JyotinderSingh commented 4 weeks ago

@JyotinderSingh can I pick this up?

This is a relatively advanced feature, please go through the discussion which happened on the associated PR about the memory requirements.

Once done, let me know on this issue if you would like to try this.

Rits1272 commented 4 weeks ago

@JyotinderSingh this seems interesting. I have gone through the discussion that happened in the previous PR. The gist is to implement LFU with highly optimal space complexity.

Also, since Dice is multi-threaded, we would want concurrency support

I am going through how other popular in-memory data stores like Redis and Caffeine (tinyLFU) have optimized their implementation on this and will come up with a draft PR for Dice after some research

JyotinderSingh commented 4 weeks ago

@JyotinderSingh this seems interesting. Have gone through the discussion that happened in the previous PR.

The gist is to implement LFU with highly optimal space complexity.

I am going through how other popular in-memory data stores like Redis and Caffeine (tinyLFU) have optimized their implementation on this and will come up with a draft PR for Dice after some research

Awesome, assigning to you.

Rits1272 commented 3 weeks ago

@JyotinderSingh, here's approach I am considering:

LFU Cache Mechanism: We'll implement an LFU cache similar to Redis, leveraging the existing LastAccessedAt field in our codebase here. This field will be augmented with a counter that tracks the frequency of key accesses.

Logarithmic Counter: The counter would be based on log counter for approximate counting measure, inspired by Redis's implementation. This will help manage the counter size efficiently.

Counter Allocation: The counter will occupy the first 8 bits of the lastAccessedAt field, while the remaining 24 bits will continue to store the UNIX timestamp, as currently done here. This repurposes the first 8 bits, which are currently unused.

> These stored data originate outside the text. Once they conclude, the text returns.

HSE06@PBE predicts that the (10-10) surface of 4H-ZnS (space group P63mc) (16.7 Å film) has an electron affinity of 3.69 eV. Measurements on ZnS (phase not stated) find an electron affinity of 3.9 eV (300 K).
PBE gives the Co2 Eu1 Si2(101) surface (space group I4/mmm, #139) (10.9 Å thick layer) a net moment of 1.37 μB per atom.
r²SCAN gives the ordered Sr0.5Ca0.5TiO3(100) surface (space group I-42m, #121) (8.2 Å thick layer) an ionization potential of 6.39 eV.
PBE+D3(BJ) predicts that 2H epsilon-gallium(II) selenide has a lattice constant a of 3.780 Å and a lattice constant c of 15.87 Å. Measurements on GaSe (P-6m2) find a = 3.755 Å.
HSE06 gives a (110) film of SnPtTe4 (about 11 Å thick ({100} on the underlying cubic axes), with Zr for the outermost Pt) an ionization potential of 5.16 eV.
rev-vdW-DF2 predicts that PbSe (space group Cmcm) has a lattice constant a of 4.282 Å, a lattice constant b of 12.01 Å, a lattice constant c of 4.469 Å, a density of 8.270 g/cm³, a mean distance to the nearest neighbour of 2.841 Å and a mean spacing of the layers of 6.005 Å. Experimentally, PbSe (cubic, Fm-3m) has a density of 8.15 g/cm³.
LDA gives C1 Fe2 Ti1 (space group Fm-3m, #225) a lattice constant a of 5.273 Å, a density of 7.773 g/cm³, a mean distance to the nearest neighbour of 2.283 Å and a mean distance from C to its 8 nearest neighbours of 2.283 Å.
LDA predicts that a sheet of As2Se3 (space group R-3m) (1 layer) has a cleavage energy of 0.32 J/m².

## OH-terminated amorphous Al2O3 (7.2 OH nm⁻²), reaction [CHO2]* + Mo(CO)6 → [CHO2]Mo(CO)5* + CO at a full inhibitor layer of HCOOH (bound by HCOOH + OH* → CHO2* + H2O; 4.5 per nm²), 1.11 nm² periodic slab model
r²SCAN+rVV10 results
remark: one patch of a glass that a learned potential made; the slab has a lower form
reacting Mo-O distance at the transition state: 2.62 Å
reacting Mo-C distance at the transition state: 2.68 Å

Simulation summary

When the etch step *MoBr3 + *Br → MoBr4(g) (the Mo is an adatom, and takes Br from the terrace) on Mo(110) with 3.6 Br per nm² on its terrace (1.12 nm² cell) is calculated with RPBE//r2SCAN+rVV10 (remark: not checked against measurements; the initial surface has a lower form; the open-shell product is less sure), the reaction energy to the separated products is 3.51 eV.
When a Zn atom (bonded to 4 O and 1 H; to 4 O without the defect; 2.14 Å from the defect) at an O vacancy holding one H (charge -1; as H on metal; the missing O was bonded to 1 In and 3 Zn; nearest metals Zn at 1.5 Å, Zn at 1.8 Å, In at 2.0 Å, Zn at 2.5 Å and Zn at 3.1 Å) in amorphous In-Zn oxide (In:Zn = 1:3) is calculated with r2SCAN meta-GGA (remark: not checked against measurements; a learned potential made the glass; it may ionize in a larger cell; metals trap two of the electrons, and in HSE06 such forms are almost never as stable as charge +1; without the cell's charged background, about 0.2 eV higher per unit of positive charge; with the core hole its sign may differ), the initial-state ΔBE(Zn 1s) vs. the Zn mean in the defect-free film is -0.05 eV and the initial-state zinc 1s core-electron binding energy minus that of the same atom without the defect is 0.21 eV.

Decay Mechanism: We can also introduce decay mechanism to naturally age keys over time to improve efficiency

This approach does not increase space complexity and avoids the need for additional data structures. Let me know your thoughts on this

If everything good, will start working on its implementation

Rits1272 commented 3 weeks ago

Gentle nudge ^ @JyotinderSingh

JyotinderSingh commented 3 weeks ago

@JyotinderSingh, here's approach I am considering:

LFU Cache Mechanism: We'll implement an LFU cache similar to Redis, leveraging the existing LastAccessedAt field in our codebase here. This field will be augmented with a counter that tracks the frequency of key accesses.

Logarithmic Counter: The counter would be based on log counter for approximate counting measure, inspired by Redis's implementation. This will help manage the counter size efficiently.

Counter Allocation: The counter will occupy the first 8 bits of the lastAccessedAt field, while the remaining 24 bits will continue to store the UNIX timestamp, as currently done here. This repurposes the first 8 bits, which are currently unused.

Decay Mechanism: We can also introduce decay mechanism to naturally age keys over time to improve efficiency

This approach does not increase space complexity and avoids the need for additional data structures. Let me know your thoughts on this

If everything good, will start working on its implementation

Sounds great! Work on decay mechanism can be done in a separate PR. Let's first focus on getting a stable and solid LFU implementation going. Your plan sounds good, please proceed with it. Feel free to raise a draft PR while you work on it.